SELECTED PASSAGE
[Python-Dev] Inherance of file descriptor and handles on Windows (PEP 446)

Guido van Rossum guido at python.org
Wed Jul 24 19:56:05 CEST 2013


On Tue, Jul 23, 2013 at 4:21 PM, Richard Oudkerk <shibturn at gmail.com> wrote:
> On 23/07/2013 11:45pm, Victor Stinner wrote:
>>
>> Said differently: the HANDLE_FLAG_INHERIT flag only has an effect on
>> *handles*, as indicated in its name. On Windows, file*descriptors*
>> are never inherited (are always closed) in child processes. I don't
>> think that it is possible to inherit file descriptors on Windows.
>
>
> Actually, you can inherit fds if you use os.spawnv() instead of
> subprocess.Popen().

Wow. Indeed you can -- I just tested this myself. How is this
accomplished? I guess the CRT has a backchannel to talk to itself when
it creates a process using spawn*?

This is the only reason I can think of for the odd default in the CRT
of opening file descriptors inheritable by default, which Victor
discovered. (But it doesn't explain why os.pipe() creates
uninheritable fds.)

If it weren't for this I would definitely vote to change the default
on Windows throughout the stdlib to create file descriptors whose
handles aren't inheritable. (Perhaps with a different policy for
stdin/stdout/stderr, which seem to be treated specially at the handle
level.)

I'm about ready to give up hope that we'll ever have a decent way to
deal with this.

But I'm also ready to propose that all this is such a mess that we
*should* change the default fd/handle inheritance to False, *across
platforms*, and damn the torpedoes -- i.e. accept breaking all
existing 3rd party UNIX code for subprocess creation that bypasses the
subprocess module, as well as breaking uses of os.spawn*() on both
platforms that depend on FD inheritance beyond stdin/stdout/stderr).

WHAT IS EXPECTED
According to the email on inheriting file descriptors and handles on Windows, which function can be used instead of subprocess.Popen() to inherit fds?

DATA PROVIDED
Computed values

With r2SCAN, we obtain for a Ga atom (neighbours O at 1.83, 1.84 and 1.89 Å; nearest metal Zn at 2.96 Å; 1.78 Å from the defect) with the most spin in its sphere at an O vacancy (charge +1; the missing O was bonded to 1 Ga and 2 Zn; nearest metals Ga at 1.8 Å, Zn at 1.9 Å, Zn at 2.6 Å, Zn at 2.8 Å and Zn at 2.9 Å) in amorphous GaZnO_x (Ga/Zn = 1/5) (remark: a learned potential made the glass; this form is never the stable one in HSE06) a s-projected atomic spin population (PAW sphere) of 0.088 electrons, a p-projected spin density integrated over the atomic PAW sphere of 0.096 electrons and a d component of the site-projected spin magnetisation (PAW sphere) of 0.008 electrons.
Calculations on HCOOH* → HCOO* + H* on Mo(110) already carrying 2.7 × 10¹⁴ CH2CHCH2/cm² (A = 1.12 nm²) with harmonic transition-state theory on RPBE//rev-vdW-DF2 (remark: the barrier may be too high, as the path starts above the reactants' lowest state; any barrier to entering the layer is left out) yield a base-10 logarithm of the reaction probability per incident gas molecule at 300 °C, if not blocked by the layer of -3.4.
With rev-vdW-DF2//r2SCAN+rVV10, we obtain for the etch step (*NH)(*O)SiF2 + HCl(g) → (*O)SiClF2···*NH2 (HCl adding across the Si-N back bond; once the site has reacted with 1 HF) on amorphous Si2N2O with 1.7 NH2, 3.4 OH and 3.4 NH per nm² (at the Si that starts bonded to F at 1.58, F at 1.60, O at 1.62 and N at 1.68 Å, 1.18 nm² cell) (remark: not checked against measurements; its edge-sharing tetrahedra may be unusually reactive; one patch of a glass that a learned potential made; one site of one small amorphous model; other bonds change too; the surface is metastable, as it has a lower form) a ΔE_rxn from isolated reactants to product of -0.35 eV.
Calculations on the reaction Si2H6(g) → SiH3* + SiH3* (dissociative adsorption) at the two atoms of one dimer (bare Ge and bare Ge) on otherwise H-covered Si(001)-2×1 (2.36 nm² cell) with transition-state theory on r2SCAN+rVV10 (remark: this method missed its lab check on barriers) yield a log10 k_ads→TS (k in s⁻¹) at 800 °C of 8.5 and a log10 k_ads→TS (k in s⁻¹) at 1000 °C of 9.1.
Calculations on SiF2I* on Si-terminated Mo3Si(110) with rev-vdW-DF2 yield a d_min(Si–Mo), adsorbate Si to surface Mo of 2.49 Å, a d_min(I–Mo), adsorbate I to surface Mo of 2.93 Å, an intra-adsorbate F–Si bond length of 1.61 Å and an intra-adsorbate Si–I bond length of 2.71 Å.
With PBEsol, we obtain for zinc-blende-type AlN alloyed with Mg and Zr at cation fractions of 4.17% and 4.17%, respectively (zero external stress, random alloy modelled by one Al44Mg2Zr2N48 SQS) (remark: not checked against measurements) a ΔE relative to wurtzite of 61.9 meV per formula unit.
With ωB97M-V//ωB97X-D3(BJ), we obtain for the gas-phase dissociation CoMe(CO)3 → Co(CO)3 + CH3 (remark: not checked against measurements; the double hybrid and the other functionals disagree; a ground state's spin is unsure) a bond dissociation energy at 0 K of 1.60 eV.
Calculations on t-phase ZrO2 (space group P42/nmc) with 18.8 cation% Sn (zero external stress, random alloy modelled by one Zr26Sn6O64 SQS) with r2SCAN+rVV10 (remark: not checked against measurements) yield a smallest of the three pseudocubic lattice parameters of 5.086 Å, an intermediate-length cell edge in the pseudocubic setting of 5.088 Å and a longest cell edge in the pseudocubic setting of 5.256 Å.
Calculations on gaseous MgBr2 (name: magnesium dibromide) with B2GP-PLYP-D3(BJ)//ωB97X-D3(BJ) (remark: not checked against measurements) yield an adiabatic ionization energy (AIE) of 10.39 eV, an EA_vert of 0.53 eV, an adiabatic electron affinity (EA_a) of 1.15 eV and a vertical detachment energy of the anion of 1.90 eV.
Calculations on the fragmentation of adsorbed SiCl3OH into SiCl3 and OH adspecies on Si-terminated Mo5Si3(110) with rev-vdW-DF2 (remark: not checked against measurements) yield a reaction energy at infinite separation of the adsorbed species of -0.79 eV.
Calculations on the third activated complex of the reaction in which H2SO4 splits the silicon–oxygen bond of Si(OH)2F-OSiH3 (a cluster mimicking SiO2) in aqueous solution (3 further explicit waters, etchant at 1 mol/L, its parts already together, associative path; at this point: Si-O breaks) with ωB97M-V/SMD//B3LYP-D4 yield a Wiberg bond index of the Si–O bond to the leaving group of 0.22, an IAO atomic charge at the Si centre of 1.96 e and an IAO charge q(O) of the leaving atom of -0.86 e.
Calculations on an ordered monolayer of the thiol C8H18S (R-SH → RS* + ½ H2, R = octyl) on pristine Ta(110) (molecular coverage 3.72 nm⁻², 2 per periodic cell) with r2SCAN+rVV10 on rev-vdW-DF2 geometries (remark: not checked against measurements) yield an energy of reaction per attached molecule starting from the unfunctionalised substrate and the gas (negative if downhill) of -3.71 eV and a work function of the unfunctionalized surface of 5.01 eV.
Calculations on the reaction Al(CH3)3* → Al(CH3)2* + CH3* on Al/Ni-terminated NiAl(110) precovered with 1.2 iPr-amd per nm² (1.64 nm² cell, iPr-amd: N,N'-diisopropylacetamidinate) with harmonic transition-state theory on r2SCAN+rVV10//rev-vdW-DF2 (remark: the same calculation in rev-vdW-DF2 missed its lab check on clean surfaces' barriers; the saddle has no imaginary mode on a rigid slab; may be too fast, as any rise to the separated fragments isn't counted) yield a log10 k_fwd (s⁻¹) at 200 °C of 13.0, a log10 k_fwd (s⁻¹) at 300 °C of 13.0, a log10 k_fwd (s⁻¹) at 400 °C of 13.0 and a base-10 logarithm of the reaction probability per incident gas molecule at 300 °C, if not blocked by the layer of -0.1.
Calculations on an O atom (bonded to 1 In and 2 Zn at 1.90 to 2.09 Å) in amorphous phase of InGaZnO4 (3 K/ps quench) (melt-quench model no. 7, without defects) with r2SCAN (remark: such values missed their lab check; a learned potential made the glass; the sign means little, as η is near 1) yield a ¹⁷O quadrupolar coupling constant C_Q of 4.31 MHz and a quadrupolar asymmetry of 0.97.
Calculations on the vapor-phase elimination of atomic Cl from NbF3Cl2 to give NbF3Cl with PBE0-D3(BJ)//ωB97X-D3(BJ) (remark: not checked against measurements) yield a bond dissociation energy at 0 K of 3.42 eV.
Calculations on O vacancy near the amorphous HfO2/amorphous In3GaZn2O8 interface (1.2 Å deep in a-In3GaZn2O8, measured from interface 1) with HISS (remark: one site in one model; shallow levels aren't counted; the defect moves or rebonds away from this site; a lower structure may be missing) yield a q(EF = E_VBM), a-In3GaZn2O8 of 2 e and a stable charge state with the Fermi level at the conduction band minimum of a-In3GaZn2O8 of 0.00 e.
With r2SCAN+rVV10, we obtain for a gain peak (mostly the umbrella of CH3 bonded to Si) in the infrared difference spectrum (after less before, reacting groups only, field normal to the surface, 20 cm-1 line width) of the step Ge-H* + SiMe3(NMe2) → Ge-SiMe3* + HNMe2 on H-passivated Ge(100)-2×1 surface made up of H–Ge–Ge–H dimers (simulation cell of 1.3 nm²) (remark: not checked against measurements; this method's intensities are noisy on Si and Ge, and weak ones by twofold or more; the product may have lower forms) an infrared intensity per cell of a single line as high as the gain peak of 6.4 km/mol.
Calculations on the reaction 15 Ni2Si(s) + Ni(Me-amd)2(g) → Ni31Si12(s) + Si3N4(s) + 7/2 C(s) + 9/2 CH4(g) (Me-amd: N,N'-dimethylacetamidinate) with r2SCAN+rVV10//rev-vdW-DF2 (remark: this method missed its lab check, putting depositions too far uphill) yield a reaction energy (electronic) of -9.16 eV, a Gibbs reaction energy at 200 °C, all gases at 1 bar each of -11.00 eV, a Gibbs reaction energy at 300 °C, all gases at 1 bar each of -11.30 eV and a Gibbs reaction energy at 400 °C, all gases at 1 bar each of -11.60 eV.
Calculations on an In atom (neighbours O at 2.13, 2.15, 2.18, 2.18, 2.22 and 2.24 Å; nearest metal Zn at 2.97 Å; 2.58 Å from the defect) at interstitial H (charge 0; as H on metal; nearest metals Zn at 1.7 Å, Zn at 2.2 Å, Zn at 2.6 Å, In at 2.6 Å and Zn at 2.6 Å) in amorphous In-Zn oxide (In:Zn = 1:5) with r2SCAN (remark: a learned potential made the glass; this form is never the stable one in HSE06) yield a s-projected atomic spin population (PAW sphere) of -0.002 electrons, a p-projected spin density integrated over the atomic PAW sphere of -0.003 electrons and a d component of the site-projected spin magnetisation (PAW sphere) of -0.001 electrons.
Calculations on the reactant complex of the gas-phase ligand exchange Ir(MeCp)(chd) + Al(CH3)3 → Ir(CH3)(chd) + Al(MeCp)(CH3)2 (singlet; chd: 1,3-cyclohexadiene) with ωB97M-V//ωB97X-D3(BJ) (remark: not checked against measurements) yield an enthalpy minus the summed enthalpies of the isolated reactants, all at 298 K of -29.4 kJ/mol.
With transition-state theory on r2SCAN+rVV10, we obtain for the reaction [C5H7O2]* + Ru(cymene)(chd) → [C5H7O2]Ru(cymene)* + chd (Ru(cymene)(chd) = (1,3-cyclohexadiene)(p-cymene)ruthenium) at a full inhibitor layer of acetylacetone (enol) (bound by Hacac → C5H7O2* + ½ H2; 2.5 per nm²) on bare Ru(0001) surface (1.57 nm² supercell, gas pressure 10 Pa) (remark: not checked against measurements; from a constrained structure, not a true saddle; the products lie above the transition state; with estimated vibrations) a lg(A/s⁻¹) for the forward reaction of the adsorbed reactant, T = 250 °C of 12.3 and a log k (base 10, k in s⁻¹) for the surface reaction from the adsorbed state at 250 °C of -10.7.
With r2SCAN on r2SCAN+rVV10 geometries, we obtain for a surface Co atom (bonded to H and 9 Co; level with the adsorbate-free surface's top heavy atom; one of 2 alike) beside reacted Si2H6 (split into H4Si2 (on Co) and 2 × H (on Co)) on pristine Co(0001) (at a coverage of 1.19/nm²) (remark: other products may be lower) a Q_Bader of Co (ground state) of 0.08 e, a Bader charge of Co with the core hole (hole charge included) of -0.05 e, a ground-state local spin moment of Co of 1.87 Bohr magnetons and a Co atomic spin moment (core-hole state) of 0.50 Bohr magnetons.
With r2SCAN, we obtain for indium at the coincidence-site-lattice interface between copper (111) and tantalum-terminated rock-salt TaN(111) (A = 0.72 nm² per solute, coincidence lattice of 13:9 surface meshes, azimuthal rotation 13.9°, TaN strained by -2.3% and -2.3%) (remark: not checked against measurements; an idealized interface, with no sites tried inside the TaN; the partner has distorted) a segregation energy at the most stable site, relative to a substitutional site in bulk Cu (negative = favorable segregation) of -0.28 eV.
With optB88-vdW//rev-vdW-DF2, we obtain for CH2NH(ads) → CH2(ads) + NH(ads) on C49-TiSi2(021) (Si termination, a < c < b) (remark: the same calculation in rev-vdW-DF2 missed its lab check; the surface itself rearranges) a transition-state energy relative to the adsorbed reactant of 0.80 eV.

WRITTEN ANSWER
os.spawnv()